The Chicken and the Egg
Which came first, the chicken or the egg? It seems that both answers (or neither) must be correct, for all chickens come from eggs, and all eggs come from chickens.
One resolution can be achieved by saying that it is incorrect to state that all eggs come from chickens. Many other creatures lay eggs, including the ancestor of the chicken. The paradox could however be restated, 'which came first, the chicken or the chicken egg?' In this case we can say that the chicken egg came first, and it was the mutant offspring of a not-quite-chicken.
A second answer could be that the boundary between 'chicken' and 'pre-chicken' is a fuzzy one, and so is the boundary between 'chicken egg' and 'pre-chicken egg,' therefore they (the chicken and its egg) emerged gradually and simultaneously, and at some point it became possible to say that both clearly existed.
Sometimes attributed to Zeno of Elea (on whom more later), but more often to Eubulides of Miletus, these are a family of paradoxes that take the following form:
10,000 grains of sand make a heap; removing one grain should not make much difference, so if 10,000 grains of sand make a heap, then 9,999 grains of sand make a heap. If 9,999 grains of sand make a heap, then 9,998 grains of sand make a heap... if two grains of sand make a heap, then one grain of sand makes a heap. Therefore, one grain of sand makes a heap.

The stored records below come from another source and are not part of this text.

Computed values

crystal & symmetry & system & method & remark & result \\
\hline
CTe₂ & No. 60 & biaxially strained by +2.4% in the (001) plane & HSE06+D3 & - & atomic volume 39.9 A^3/atom \\
ordered Ga₀.₃₇₅Al₀.₆₂₅P₀.₁₂₅As₀.₈₇₅ & No. 6 & [001] axis strained uniaxially by -0.8% & GFN1-xTB (tight binding) & - & atomic volume 22.3 A^3/atom \\
Ru-Pt-Ni compound RuPt₆Ni & No. 123 & - & GGA-PBEsol & - & N(E) within ~0.2 eV of EF 1.572 states/eV per atom; near-EF spin polarization -8.92 %; G_VRH 104.0 GPa; Young's modulus E in the Hill approximation 278.3 GPa; elastic stiffness c11 397.7 GPa; elastic stiffness c12 227.4 GPa \\
Al & No. 229 & 5 GPa & OFR2 & - & N(E) within ~0.2 eV of EF 0.394 states/eV per atom; average Fermi velocity 15.84 10⁵ m/s \\
NaBaTiBiO₆ & No. 216 & biaxially strained by +1% in the (001) plane & BLYP & doubtful & electron band mass 0.34 m_e \\
In-Sn-Bi compound InSnBi & No. 107 & - & RPA@r²SCAN & doubtful: it includes the strain energy of another functional's geometry & formation energy 0.10 eV/atom \\
TaNb5Mo6 & Immm & -1.5% biaxial strain in the (100) plane & GGA-PBEsol & - & calculated band gap Eg 0.00 eV \\
LaBiCu₂O₄ (lanthanum bismuth copper oxide) & No. 164 & - & SevenNet-l3i5 (machine-learned potential) & - & elastic stiffness c44 9.59 GPa; Hill-averaged Poisson ratio 0.401; longitudinal sound velocity vl (polycrystalline) 4.695 km s⁻¹; speed of sound (shear waves, polycrystal) 1.906 km s⁻¹; elastic Debye temperature θD 244.9 K \\
Cs₃H₂F & No. 139 & - & PBE0 & - & calculated direct band gap 4.379 eV; median ħω of optical transitions 12.63 eV \\
SrGe2I6 & C2/m & +1% biaxial strain in the (001) plane & r2SCAN meta-GGA & - & electron band mass 0.50 m_e \\
Hf₂Co₆B (hafnium cobalt boride) & No. 225 & biaxially strained by -1.5% in the (001) plane & SCAN & - & calculated band gap Eg 0.00 eV \\
ZrPo & No. 194 & - & PBEsol+SOC & doubtful: the average over energy may be far from the value at the Fermi level itself, and can even change the other way & N(E) within ~0.2 eV of EF 0.560 states/eV per atom \\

First-principles data

## Cd8S3Se5 in P2/m, #10
DFT-LDA results
average volume per atom: 20.9 A^3/atom

## AuLaO2 in R-3m, #166, under 10 GPa
PET-OMat-S (machine-learned potential) results
average volume per atom: 18.0 A^3/atom

## FeNbSe4 in P2/m, #10
rev-vdW-DF2 results
average volume per atom: 20.3 A^3/atom

## Ca2FeMoSi2 in P-4m2, #115
SevenNet-0 (machine-learned potential) results
average volume per atom: 20.6 A^3/atom

## FeB-type titanium monosilicide
PET-OMat-S (machine-learned potential) results
average volume per atom: 15.5 A^3/atom

## GeSi3 in Fmm2, #42
DFT (PBEsol) results
average volume per atom: 21.8 A^3/atom

## O2SnZn in P3m1, #156, under 12 GPa
DFT-LDA results
average volume per atom: 12.8 A^3/atom

## Sn2Si5Ge7 in Imm2, Imm2 order with 48% unlike pairs
PET-OMAD-S (machine-learned potential) results
average volume per atom: 23.0 A^3/atom

## InAu2PbSn2 in R3m
MACE-MPA-0 (machine-learned potential) results
average volume per atom: 26.6 A^3/atom

## As2Ge2Te5 in P-3m1, #164, (0001) in-plane biaxial strain of +3%
rev-vdW-DF2 results
average volume per atom: 28.4 A^3/atom

## TaNi3Cu3Ga in Pmmm, -0.8% uniaxial strain along [100]
DFT (PBEsol) results
average volume per atom: 12.0 A^3/atom

## CdIn2Se4 in I-42m, at 1.5 GPa
RPBE results
average volume per atom: 30.0 A^3/atom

Ba4N2FBr (R-3m)
functional: vdW-DF2
computed widest gap near the Fermi level: 0.985 eV
computed gap between filled and empty levels: 0.985 eV

wolframite-type MgWO4 (P2/c), Hf substituting for W, 1 in 8
functional: hybrid DFT (HSE06)
computed widest gap near the Fermi level: 2.530 eV
computed gap between filled and empty levels: 2.070 eV
net spin moment of the cell: 2 μB
largest spin moment on one atom: 0.813 μB
expt.: undoped MgWO4 (wolframite, monoclinic, P2/c): band gap 4.06 eV

YWN3 (R3c)
functional: r2SCAN50
computed widest gap near the Fermi level: 5.175 eV
computed gap between filled and empty levels: 5.175 eV

GeSiO4 (I-4), Ge-site Sn, 1 out of 5
functional: hybrid DFT (HSE06)
computed widest gap near the Fermi level: 6.166 eV
computed gap between filled and empty levels: 6.166 eV

SrSnGeO5 (C2/c)
functional: sX-LDA
computed widest gap near the Fermi level: 4.150 eV
computed gap between filled and empty levels: 4.150 eV

Pb2Bi2S3Po2 (P-3m1), neutral He at an interstitial site, supercell of 36 atoms
functional: DSH
computed widest gap near the Fermi level: 0.603 eV
computed gap between filled and empty levels: 0.603 eV

InAl2Sb3 (Pm), neutral Sb on the In site (site 2 of 2), supercell of 48 atoms
functional: CAM-B3LYP
remark: doubtful
computed widest gap near the Fermi level: 2.747 eV

CdZn2S2Te (Imm2)
functional: HISS
computed widest gap near the Fermi level: 1.908 eV
computed gap between filled and empty levels: 1.908 eV

Ga5Al2N7 (Imm2), N-site As (site 4 of 4), 7.14% As-doped
functional: HISS
computed widest gap near the Fermi level: 2.732 eV
computed gap between filled and empty levels: 2.732 eV

Ba2V3O9 (P21), Mo substituting for V (site 2 of 3), 1 in 6
functional: hybrid DFT (HSE06)
remark: doubtful: the run may have ended in a false, metastable or unconverged electronic or spin state
computed widest gap near the Fermi level: 1.480 eV
computed gap between filled and empty levels: 0.000 eV
largest spin moment on one atom: 1.264 μB

Mg2Hg2ZnS5 (Cm), S-site Te (next to 2 Hg, 1 Mg and 1 Zn), 1 out of 15
functional: hybrid DFT (HSE06)
computed widest gap near the Fermi level: 1.889 eV
computed gap between filled and empty levels: 1.889 eV

SrCF (C2/m), Si substituting for C, 1 in 8
functional: hybrid DFT (HSE06)
computed widest gap near the Fermi level: 3.191 eV
computed gap between filled and empty levels: 3.191 eV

Calculated properties

CuSbS3 (#14); HSE06+D3; average volume per atom 20.4 A^3/atom
ScGeSi (Cmcm); DFT-r2SCAN; average volume per atom 17.7 A^3/atom
2H-WTe2; rev-vdW-DF2; average volume per atom 25.5 A^3/atom
Ca6Fe7V3O24 (#220); r2SCAN+U; average volume per atom 12.1 A^3/atom
Fe2CrAl (#216); DFT-r2SCAN; average volume per atom 12.6 A^3/atom
Sr2YAg5Se6 (#12); DFT-r2SCAN; average volume per atom 24.7 A^3/atom
fcc Ca (#225); DFT-r2SCAN; average volume per atom 43.0 A^3/atom [observed: volume = 43.34 Å³/atom (diffraction)]
Y3Pt (#62); DFT-r2SCAN; average volume per atom 28.0 A^3/atom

It is certainly the case that 10,000 grains of sand make a heap and that one grain of sand does not, so where is the faulty step in this chain of inferences? The problem is that of vagueness. Proponents of so called 'Fuzzy Logic' say that this paradox can be solved by recognising that 'X is a heap' is not a statement that is necessarily 100% true or 100% false for every collection of objects.

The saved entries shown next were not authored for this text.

Calculations on Ca4Cu2SbAsBi2 (space group Cm) with PBEsol yield a lowest optical phonon frequency at Γ (imaginary shown as negative) of 38.16 cm⁻¹.
With PBEsol+DMFT, we obtain for Cr$_2$TiNbHf$_2$N$_6$ (space group C2) a largest screened d-shell local moment in the paramagnetic phase of 2.328 μB and a maximum equal-time d-shell moment of 2.752 μB.
Calculations on Rb$_2$AuAgTe$_2$ (space group C2/m) (in the unit cell of Rb$_2$AuAgSe$_2$) with PBEsol (remark: without LO-TO splitting) yield a maximum zone-center phonon frequency (no LO-TO splitting) of 239 cm⁻¹.
Calculations on Cs$_4$Br$_2$IClF$_4$ (space group Amm2) with HSE06 yield a mass per unit volume of 3.921 g/cc, a mean distance to the closest neighbouring atom of 2.617 Å, an a-axis lattice constant of 6.148 Å, a unit-cell edge length b of 6.132 Å, a length of lattice vector c of 20.89 Å and an average Cl nearest-neighbor distance of 2.211 Å.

Simulation summary

| Crystal | Space group | System | Functional | Mean atomic volume [A^3/atom] | experiment |
|---|---|---|---|---|---|
| hafnium titanium silicide (HfTiSi₄) | F222, no. 22 | external pressure of 2.5 GPa | PBE | 15.1 | - |
| Nb-Mo-Ir-Pt compound Nb₂Mo₄IrPt | Pm, no. 6 | ε_[010] = -1.6%, uniaxial | PET-OMAD-S (machine-learned potential) | 15.6 | - |
| NaLaRu2O6 | I-42m | -0.8% biaxial strain in the (001) plane | SevenNet-0 (machine-learned potential) | 11.9 | - |
| 2H-silicon carbide | P6₃mc, no. 186 | ε_[112̄0] = -1.5%, uniaxial | GFN1-xTB (tight binding) | 11.2 | unstrained SiC (P63mc): volume 10.34 Å³/atom (diffraction) |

MACE-MPA-0 (machine-learned potential) predicts that CdCuSeSO₈ (space group No. 8) has an E_f of -1.11 eV/atom. DFT-PBE predicts that a (100)-oriented surface of ZrGe (space group No. 62) (film thickness 7.1 Å) has an electronic density of states near the Fermi level (within about 0.2 eV) of 0.534 states/eV per atom. DFT-PBE gives a (110)-oriented surface of TiWSi₄ (space group No. 22) (film thickness 8.1 Å) a workfunction of 4.29 eV. In the lab, ZnS (cubic, F-43m) shows an electron affinity of 3.9 eV (298 K). DFT-PBE gives a (11-20)-oriented surface of wurtzite ZnS (space group No. 186) (film thickness 5.8 Å) an electron affinity χ of 3.53 eV.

The Irresistible Force and the Immovable Object
What happens when an irresistible force meets an immovable object? Goofy, yes, but it gives some people insomnia.
The general consensus is that the question is meaningless, because the force and the object in question are impossible.
Impossible for God?
These paradoxes illustrate problems with omnipotence (besides finding a decent game of chess). Can God create an object too heavy for Him to lift? Or, eschewing physical problems entirely, can God ask a question too difficult for Him to answer? And was that the question?
This paradox treads on theological grounds, which brings in special problems of heresy and damnation. Either God cannot in fact do everything, or He can, but He chooses not to, thus avoiding the problem.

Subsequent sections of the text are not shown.